# Given a triangle with a 112^circ angle. The adjusted sides to this angle are equal. Find their length, if A=80cm^2.

Non-right triangles and trigonometry
Given a triangle with a $$\displaystyle{112}^{\circ}$$ angle. The adjusted sides to this angle are equal.
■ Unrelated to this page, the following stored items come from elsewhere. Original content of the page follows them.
Relaxed structures from a DFT study of octafluorocyclobutane adsorbed on hydroxylated monoclinic HfO2(-111), with 2.3 terminal OH, 2.3 bridging OH and 2.3 H2O per nm²

They can include metastable forms and reference structures, such as a clean host or a free molecule. Learned potentials proposed many of the starting structures, and made any amorphous part.

A slab (C4F8H24Hf36O84), relaxed in r2SCAN+rVV10 with the first 54 atoms held:
156
Lattice="11.8704 0 0 -4.9449 11.0328 0 0 0 32" pbc="T T F"
H 5.781 0.335 5.001
H 0.175 4.016 5.002
H 6.436 7.677 5
H 2.74 1.61 5.149
H 3.403 8.965 5.148
O 3.085 2.509 5.249
H 2.27 3.106 5.204
H 9.008 5.277 5.155
O -2.521 6.178 5.25
H 8.532 6.772 5.204
O 3.746 9.864 5.249
H 2.93 10.46 5.204
O 6.57 0.337 5.549
O 7.226 7.679 5.548
O 0.965 4.016 5.55
H 7.351 2.435 5.778
H 1.745 6.111 5.779
H -3.86 9.795 5.774
O 7.866 3.129 6.224
O 2.26 6.805 6.224
O -3.345 10.486 6.223
O 10.631 0.476 6.784
O 5.026 4.154 6.785
O -0.58 7.831 6.784
O 4.208 0.469 6.934
O -1.397 4.146 6.936
O 4.867 7.824 6.936
Hf 9.511 2.274 7.338
Hf 3.906 5.952 7.338
Hf -1.699 9.63 7.337
Hf 3.778 2.548 7.42
Hf -1.828 6.225 7.42
Hf 4.438 9.903 7.42
O 8.237 0.675 7.487
O 2.632 4.353 7.487
O -2.974 8.031 7.483
Hf 6.253 0.118 7.598
O 1.75 1.951 7.561
Hf 0.649 3.796 7.598
O 8.016 5.628 7.565
Hf 6.913 7.473 7.598
O 2.41 9.307 7.561
Hf 0.501 0.396 7.899
Hf 6.766 4.074 7.9
Hf 1.161 7.751 7.899
O 5.815 2.093 8.199
O 0.21 5.771 8.199
O 6.476 9.449 8.198
O -0.583 2.231 8.48
O 5.682 5.909 8.48
O 0.077 9.586 8.479
O 8.479 3.11 8.806
O 2.873 6.789 8.806
O -2.731 10.466 8.805
O 3.738 2.847 9.459
O -1.866 6.527 9.461
O 4.399 10.202 9.46
O 6.619 0.159 9.839
O 1.014 3.841 9.84
O 7.279 7.517 9.839
O 0.204 0.29 10.022
O 6.47 3.971 10.023
O 0.866 7.648 10.022
Hf 5.461 1.993 10.359
Hf -0.144 5.673 10.361
Hf 6.123 9.348 10.36
O 4.206 0.413 10.609
Hf -0.264 2.292 10.616
O -1.4 4.092 10.604
Hf 6 5.972 10.624
O 4.866 7.769 10.603
Hf 0.396 9.646 10.618
O 9.647 1.681 10.815
Hf 8.509 3.485 10.808
O 4.042 5.362 10.817
Hf 2.906 7.164 10.812
O -1.565 9.038 10.811
Hf -2.702 10.838 10.81
Hf 8.394 0.098 11.039
Hf 2.788 3.779 11.038
Hf -2.818 7.458 11.041
O 1.772 1.803 11.393
O 8.036 5.484 11.395
O 2.432 9.158 11.401
O 7.233 1.936 11.57
O 1.63 5.62 11.577
O -3.98 9.29 11.574
O 4.513 2.928 11.936
O -1.089 6.608 11.942
O 5.172 10.272 11.944
O -0.245 2.646 12.626
O 6.017 6.332 12.64
O 0.411 9.987 12.631
O 8.835 3.542 12.936
O -2.377 10.894 12.942
O 3.236 7.23 12.956
O 2.427 3.67 13.183
O -3.171 7.357 13.193
O 3.093 11.031 13.187
Hf 1.481 1.7 13.52
Hf 7.749 5.377 13.52
Hf 2.142 9.059 13.532
O 0.232 0.141 13.838
Hf 7.594 1.968 13.796
Hf 1.994 5.64 13.803
Hf -3.613 9.323 13.808
O 5.607 1.414 13.892
O 6.505 3.815 13.862
O 0.006 5.09 13.897
O 0.905 7.495 13.891
O 6.268 8.768 13.94
Hf 4.469 3.222 13.968
Hf -1.131 6.902 13.977
Hf 5.13 10.585 13.975
Hf -1.271 3.503 14.091
Hf 4.993 7.175 14.125
Hf -0.61 10.857 14.095
O 9.635 1.625 14.474
O 4.037 5.282 14.458
O -1.567 8.973 14.485
O 3.221 1.624 14.634
O 9.491 5.3 14.629
O 3.879 8.995 14.661
O 0.381 2.648 15.195
O 6.681 6.311 15.19
O 1.052 10.044 15.189
H 0.898 3.353 15.628
H 7.191 7.001 15.646
H 1.563 10.763 15.605
O 7.263 1.682 15.842
O 1.66 5.327 15.842
O -3.922 9.132 15.862
O 5.848 10.688 16.146
H 11.144 0.557 16.189
H 5.961 2.635 16.199
O 5.161 3.248 16.156
H 5.529 4.139 16.243
H 0.344 6.264 16.2
O -0.464 6.867 16.165
H 6.658 10.089 16.2
H -0.116 7.757 16.309
H 8.056 1.669 16.385
H 2.447 5.322 16.395
H -3.122 9.134 16.395
F 4.382 6.948 16.739
F 2.056 8.155 17.096
F 3.161 9.997 17.569
C 4.318 7.811 17.779
C 3.032 8.707 17.834
F 5.456 8.485 17.88
F 3.279 5.97 18.937
C 3.887 7.15 19.136
C 2.854 8.312 19.344
F 1.629 7.955 19.718
F 4.84 7.029 20.055
F 3.336 9.256 20.163

A slab (C4F8H24Hf36O84), relaxed in r2SCAN+rVV10 with the first 54 atoms held:
156
Lattice="11.8704 0 0 -4.9449 11.0328 0 0 0 32" pbc="T T F"
H 5.781 0.335 5.001
H 0.175 4.016 5.002
H 6.436 7.677 5
H 2.74 1.61 5.149
H 3.403 8.965 5.148
O 3.085 2.509 5.249
H 2.27 3.106 5.204
H 9.008 5.277 5.155
O -2.521 6.178 5.25
H 8.532 6.772 5.204
O 3.746 9.864 5.249
H 2.93 10.46 5.204
O 6.57 0.337 5.549
O 7.226 7.679 5.548
O 0.965 4.016 5.55
H 7.351 2.435 5.778
H 1.745 6.111 5.779
H -3.86 9.795 5.774
O 7.866 3.129 6.224
O 2.26 6.805 6.224
O -3.345 10.486 6.223
O 10.631 0.476 6.784
O 5.026 4.154 6.785
O -0.58 7.831 6.784
O 4.208 0.469 6.934
O -1.397 4.146 6.936
O 4.867 7.824 6.936
Hf 9.511 2.274 7.338
Hf 3.906 5.952 7.338
Hf -1.699 9.63 7.337
Hf 3.778 2.548 7.42
Hf -1.828 6.225 7.42
Hf 4.438 9.903 7.42
O 8.237 0.675 7.487
O 2.632 4.353 7.487
O -2.974 8.031 7.483
Hf 6.253 0.118 7.598
O 1.75 1.951 7.561
Hf 0.649 3.796 7.598
O 8.016 5.628 7.565
Hf 6.913 7.473 7.598
O 2.41 9.307 7.561
Hf 0.501 0.396 7.899
Hf 6.766 4.074 7.9
Hf 1.161 7.751 7.899
O 5.815 2.093 8.199
O 0.21 5.771 8.199
O 6.476 9.449 8.198
O -0.583 2.231 8.48
O 5.682 5.909 8.48
O 0.077 9.586 8.479
O 8.479 3.11 8.806
O 2.873 6.789 8.806
O -2.731 10.466 8.805
O 3.738 2.845 9.459
O -1.867 6.525 9.461
O 4.398 10.2 9.459
O 6.618 0.159 9.839
O 1.013 3.84 9.84
O 7.279 7.516 9.84
O 0.204 0.29 10.021
O 6.47 3.971 10.022
O 0.866 7.647 10.022
Hf 5.462 1.993 10.36
Hf -0.144 5.673 10.361
Hf 6.123 9.348 10.359
O 4.207 0.413 10.61
Hf -0.264 2.291 10.617
O -1.399 4.093 10.608
Hf 6 5.971 10.625
O 4.866 7.768 10.605
Hf 0.395 9.646 10.618
O 9.646 1.683 10.812
Hf 8.509 3.486 10.809
O 4.041 5.361 10.816
Hf 2.906 7.163 10.812
O -1.565 9.038 10.81
Hf -2.701 10.838 10.811
Hf 8.393 0.101 11.037
Hf 2.788 3.777 11.037
Hf -2.818 7.457 11.042
O 1.771 1.802 11.395
O 8.035 5.484 11.399
O 2.431 9.158 11.399
O 7.232 1.938 11.569
O 1.629 5.617 11.576
O -3.979 9.29 11.575
O 4.515 2.927 11.937
O -1.087 6.612 11.944
O 5.175 10.279 11.939
O -0.249 2.639 12.628
O 6.014 6.326 12.641
O 0.409 9.985 12.633
O 8.833 3.541 12.941
O -2.375 10.892 12.944
O 3.232 7.224 12.952
O 8.036 0.002 13.182
O 2.43 3.669 13.18
O -3.171 7.354 13.193
Hf 1.48 1.7 13.525
Hf 7.746 5.377 13.526
Hf 2.141 9.057 13.527
Hf 7.594 1.966 13.8
Hf 1.991 5.635 13.797
Hf -3.613 9.319 13.808
O 0.238 0.139 13.855
O 5.607 1.411 13.897
O 6.502 3.815 13.863
O 0 5.09 13.891
O 0.908 7.489 13.901
O 6.271 8.765 13.923
Hf 4.469 3.222 13.97
Hf -1.131 6.899 13.978
Hf 5.133 10.586 13.969
Hf -1.271 3.499 14.094
Hf 4.992 7.179 14.121
Hf -0.611 10.855 14.099
O 9.636 1.621 14.481
O 4.031 5.287 14.47
O -1.569 8.97 14.489
O 3.222 1.623 14.636
O 9.489 5.301 14.635
O 3.884 9.002 14.632
O 0.387 2.659 15.191
O 6.663 6.314 15.197
O 1.05 10.027 15.195
H 0.901 3.38 15.607
H 1.563 10.736 15.625
H 7.173 7.004 15.656
O 7.263 1.693 15.847
O 1.663 5.255 15.832
O -3.935 9.095 15.859
O 5.828 10.613 16.145
H 5.958 2.639 16.203
O 5.158 3.251 16.157
H 5.524 4.143 16.25
H 0.339 6.25 16.22
O -0.449 6.869 16.175
H 6.647 10.019 16.19
H 11.109 0.482 16.25
H 2.472 5.176 16.346
H -0.076 7.752 16.301
H 8.055 1.684 16.392
H -3.144 9.102 16.405
F 4.384 7.191 16.847
F 2.343 8.027 16.866
C 3.44 7.803 17.591
F 3.423 10.239 17.96
C 3.887 9.073 18.395
F 5.213 9.11 18.564
C 3.091 7.089 18.943
F 1.914 6.469 18.982
F 4.066 6.258 19.334
C 3.175 8.479 19.666
F 1.96 9.012 19.851
F 3.871 8.512 20.799

A slab (C4F8H24Hf36O84), relaxed in r2SCAN+rVV10 with the first 54 atoms held:
156
Lattice="11.8704 0 0 -4.9449 11.0328 0 0 0 32" pbc="T T F"
H 5.781 0.335 5.001
H 0.175 4.016 5.002
H 6.436 7.677 5
H 2.74 1.61 5.149
H 3.403 8.965 5.148
O 3.085 2.509 5.249
H 2.27 3.106 5.204
H 9.008 5.277 5.155
O -2.521 6.178 5.25
H 8.532 6.772 5.204
O 3.746 9.864 5.249
H 2.93 10.46 5.204
O 6.57 0.337 5.549
O 7.226 7.679 5.548
O 0.965 4.016 5.55
H 7.351 2.435 5.778
H 1.745 6.111 5.779
H -3.86 9.795 5.774
O 7.866 3.129 6.224
O 2.26 6.805 6.224
O -3.345 10.486 6.223
O 10.631 0.476 6.784
O 5.026 4.154 6.785
O -0.58 7.831 6.784
O 4.208 0.469 6.934
O -1.397 4.146 6.936
O 4.867 7.824 6.936
Hf 9.511 2.274 7.338
Hf 3.906 5.952 7.338
Hf -1.699 9.63 7.337
Hf 3.778 2.548 7.42
Hf -1.828 6.225 7.42
Hf 4.438 9.903 7.42
O 8.237 0.675 7.487
O 2.632 4.353 7.487
O -2.974 8.031 7.483
Hf 6.253 0.118 7.598
O 1.75 1.951 7.561
Hf 0.649 3.796 7.598
O 8.016 5.628 7.565
Hf 6.913 7.473 7.598
O 2.41 9.307 7.561
Hf 0.501 0.396 7.899
Hf 6.766 4.074 7.9
Hf 1.161 7.751 7.899
O 5.815 2.093 8.199
O 0.21 5.771 8.199
O 6.476 9.449 8.198
O -0.583 2.231 8.48
O 5.682 5.909 8.48
O 0.077 9.586 8.479
O 8.479 3.11 8.806
O 2.873 6.789 8.806
O -2.731 10.466 8.805
O 3.738 2.848 9.461
O -1.866 6.526 9.46
O 4.398 10.204 9.46
O 6.619 0.161 9.839
O 1.014 3.839 9.84
O 7.279 7.517 9.838
O 0.205 0.294 10.022
O 6.47 3.97 10.022
O 0.865 7.647 10.022
Hf 5.462 1.994 10.361
Hf -0.143 5.671 10.36
Hf 6.122 9.35 10.36
O 4.206 0.414 10.607
Hf -0.265 2.294 10.623
O -1.399 4.091 10.605
Hf 6 5.97 10.616
O 4.865 7.769 10.603
Hf 0.396 9.648 10.618
O 9.648 1.683 10.817
Hf 8.511 3.484 10.811
O 4.041 5.361 10.815
Hf 2.904 7.163 10.81
O -1.563 9.039 10.813
Hf -2.701 10.841 10.81
Hf 8.392 0.1 11.04
Hf 2.789 3.779 11.042
Hf -2.817 7.459 11.037
O 1.771 1.805 11.398
O 8.038 5.482 11.395
O 2.431 9.159 11.398
O 7.233 1.937 11.573
O 1.627 5.615 11.576
O -3.978 9.296 11.57
O 4.515 2.925 11.943
O -1.088 6.604 11.941
O 5.172 10.279 11.94
O -0.246 2.652 12.638
O 6.018 6.326 12.626
O 0.411 9.995 12.633
O 8.838 3.541 12.947
O 3.228 7.221 12.943
O -2.372 10.895 12.943
O 2.436 3.677 13.193
O -3.173 7.364 13.18
O 3.089 11.028 13.189
Hf 1.484 1.7 13.525
Hf 7.745 5.382 13.517
Hf 2.142 9.056 13.528
Hf 7.601 1.966 13.803
Hf 1.995 5.645 13.805
Hf -3.614 9.323 13.803
O 0.238 0.139 13.86
O 5.612 1.414 13.911
O 6.505 3.819 13.863
O 0.011 5.088 13.928
O 0.899 7.496 13.874
O 6.271 8.769 13.908
Hf 4.476 3.225 13.978
Hf -1.13 6.908 13.969
Hf 5.131 10.581 13.973
Hf -1.272 3.503 14.114
Hf 4.995 7.181 14.095
Hf -0.608 10.857 14.101
O 9.644 1.609 14.463
O 4.038 5.3 14.48
O -1.57 8.975 14.492
O 3.226 1.624 14.638
O -2.381 5.324 14.602
O 3.884 8.98 14.637
O 0.403 2.637 15.197
O 6.651 6.335 15.193
O 1.052 10.016 15.2
H 0.918 3.33 15.646
H 7.164 7.041 15.625
H 1.567 10.719 15.632
O 7.283 1.719 15.852
O 1.682 5.421 15.858
O -3.942 9.061 15.852
H 11.129 0.474 16.24
H 5.977 2.648 16.206
O 5.168 3.251 16.162
H 0.383 6.301 16.192
O -0.462 6.866 16.174
H 6.627 10.005 16.201
O 5.823 10.613 16.158
H 5.523 4.146 16.264
H -0.159 7.771 16.33
H 8.074 1.705 16.399
H 2.473 5.431 16.404
H -3.148 9.061 16.393
F 9.843 3.537 16.712
F 8.631 5.923 17.34
C -1.643 4.099 17.89
F -0.336 4.296 17.892
C 9.308 5.308 18.296
F 7.361 3.917 18.577
F 9.249 2.022 18.776
F -1.88 6.19 19.039
C 9.624 3.267 19.075
C 8.476 4.328 19.201
F -1.441 3.265 20.143
F 8.19 4.749 20.429

A slab (C4F8H24Hf36O84), relaxed in r2SCAN+rVV10 with the first 54 atoms held:
156
Lattice="11.8704 0 0 -4.9449 11.0328 0 0 0 32" pbc="T T F"
H 5.781 0.335 5.001
H 0.175 4.016 5.002
H 6.436 7.677 5
H 2.74 1.61 5.149
H 3.403 8.965 5.148
O 3.085 2.509 5.249
H 2.27 3.106 5.204
H 9.008 5.277 5.155
O -2.521 6.178 5.25
H 8.532 6.772 5.204
O 3.746 9.864 5.249
H 2.93 10.46 5.204
O 6.57 0.337 5.549
O 7.226 7.679 5.548
O 0.965 4.016 5.55
H 7.351 2.435 5.778
H 1.745 6.111 5.779
H -3.86 9.795 5.774
O 7.866 3.129 6.224
O 2.26 6.805 6.224
O -3.345 10.486 6.223
O 10.631 0.476 6.784
O 5.026 4.154 6.785
O -0.58 7.831 6.784
O 4.208 0.469 6.934
O -1.397 4.146 6.936
O 4.867 7.824 6.936
Hf 9.511 2.274 7.338
Hf 3.906 5.952 7.338
Hf -1.699 9.63 7.337
Hf 3.778 2.548 7.42
Hf -1.828 6.225 7.42
Hf 4.438 9.903 7.42
O 8.237 0.675 7.487
O 2.632 4.353 7.487
O -2.974 8.031 7.483
Hf 6.253 0.118 7.598
O 1.75 1.951 7.561
Hf 0.649 3.796 7.598
O 8.016 5.628 7.565
Hf 6.913 7.473 7.598
O 2.41 9.307 7.561
Hf 0.501 0.396 7.899
Hf 6.766 4.074 7.9
Hf 1.161 7.751 7.899
O 5.815 2.093 8.199
O 0.21 5.771 8.199
O 6.476 9.449 8.198
O -0.583 2.231 8.48
O 5.682 5.909 8.48
O 0.077 9.586 8.479
O 8.479 3.11 8.806
O 2.873 6.789 8.806
O -2.731 10.466 8.805
O 3.738 2.847 9.462
O -1.867 6.524 9.46
O 4.398 10.201 9.46
O 6.619 0.161 9.84
O 1.014 3.839 9.839
O 7.279 7.515 9.839
O 0.206 0.293 10.021
O 6.471 3.97 10.022
O 0.865 7.647 10.022
Hf 5.461 1.995 10.363
Hf -0.142 5.671 10.361
Hf 6.12 9.349 10.361
O 4.206 0.414 10.607
Hf -0.264 2.293 10.618
O -1.399 4.092 10.607
Hf 6.001 5.969 10.62
O 4.867 7.769 10.612
Hf 0.397 9.646 10.618
O 9.646 1.684 10.813
Hf 8.51 3.485 10.811
O 4.04 5.361 10.81
Hf 2.904 7.161 10.811
O -1.564 9.038 10.813
Hf -2.7 10.841 10.808
Hf 8.393 0.101 11.041
Hf 2.789 3.78 11.043
Hf -2.816 7.454 11.039
O 1.771 1.806 11.399
O 8.036 5.481 11.401
O 2.433 9.158 11.399
O 7.232 1.938 11.576
O 1.627 5.614 11.575
O -3.978 9.292 11.57
O 4.518 2.933 11.944
O -1.091 6.602 11.943
O 5.175 10.287 11.94
O -0.249 2.645 12.631
O 6.012 6.306 12.634
O 0.413 9.994 12.629
O 8.83 3.541 12.945
O 3.228 7.215 12.946
O -2.379 10.895 12.937
O 2.435 3.678 13.196
O -3.173 7.353 13.188
O 3.094 11.03 13.189
Hf 1.48 1.699 13.525
Hf 7.745 5.377 13.531
Hf 2.14 9.055 13.527
Hf 7.594 1.964 13.807
Hf 1.992 5.644 13.811
Hf -3.614 9.323 13.791
O 0.236 0.14 13.87
O 5.607 1.411 13.892
O 6.507 3.818 13.908
O 0.007 5.09 13.915
O 0.897 7.495 13.866
O 6.265 8.77 13.89
Hf 4.473 3.223 13.984
Hf -1.134 6.902 13.977
Hf 5.129 10.578 13.975
Hf -1.273 3.501 14.099
Hf 4.993 7.177 14.1
Hf -0.612 10.855 14.094
O 9.637 1.623 14.487
O 4.04 5.297 14.497
O -1.573 8.976 14.477
O 3.219 1.617 14.627
O 9.49 5.302 14.636
O 3.882 8.978 14.637
O 0.385 2.653 15.2
O 6.681 6.383 15.194
O 1.046 10.014 15.195
H 7.187 7.144 15.542
H 0.901 3.352 15.639
H 1.561 10.723 15.624
O 7.254 1.64 15.845
O -3.948 9.035 15.832
O 1.669 5.402 15.859
H 5.932 2.533 16.194
O 5.106 3.115 16.164
H 0.362 6.327 16.204
O -0.45 6.927 16.161
H 6.618 9.972 16.198
O 5.816 10.582 16.16
H 11.123 0.44 16.271
H -0.101 7.824 16.266
H 8.036 1.651 16.403
H 5.413 3.998 16.405
H 2.462 5.408 16.403
H -3.16 9.007 16.381
F 7.6 4.505 17.246
F 8.565 6.454 17.556
F 6.093 7.532 17.773
F 5.208 5.53 17.891
C 7.635 5.607 18
C 6.246 6.305 18.259
C 7.764 5.326 19.542
F 7.528 4.042 19.841
C 6.514 6.236 19.806
F 8.9 5.729 20.107
F 6.852 7.43 20.308
F 5.543 5.688 20.535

Find their length, if $$\displaystyle{A}={80}{c}{m}^{{2}}$$.

2021-02-04

Let each of the sides be S.
The formula for the triangle with equal sides:
$$\displaystyle{A}=\frac{{1}}{{2}}{S}^{{2}}{{\sin}^{{2}}\theta}$$
Isolate S:
$$\displaystyle{S}=\sqrt{{\frac{{{2}{A}}}{{{{\sin}^{{2}}\theta}}}}}$$
Substitute $$\displaystyle\theta={112}^{\circ}{\quad\text{and}\quad}{A}={80}{c}{m}^{{2}}$$ from the given:
$$\displaystyle{S}=\sqrt{{\frac{{{160}}}{{{{\sin}^{{2}}{\left({112}^{\circ}\right)}}}}}}$$
$$\displaystyle=\frac{{{4}\sqrt{{10}}}}{{\sqrt{{{{\sin}^{{2}}{\left({112}^{\circ}\right)}}}}}}$$
$$\displaystyle=\frac{{{4}\sqrt{{10}}\sqrt{{{{\sin}^{{2}}{\left({112}^{\circ}\right)}}}}}}{{\sqrt{{{{\sin}^{{2}}{\left({112}^{\circ}\right)}}}}\sqrt{{{{\sin}^{{2}}{\left({112}^{\circ}\right)}}}}}}$$
$$\displaystyle=\frac{{{4}\sqrt{{10}}\sqrt{{{{\sin}^{{2}}{\left({112}^{\circ}\right)}}}}}}{{{{\sin}^{{2}}{\left({112}^{\circ}\right)}}}}$$
$$=13.64250...$$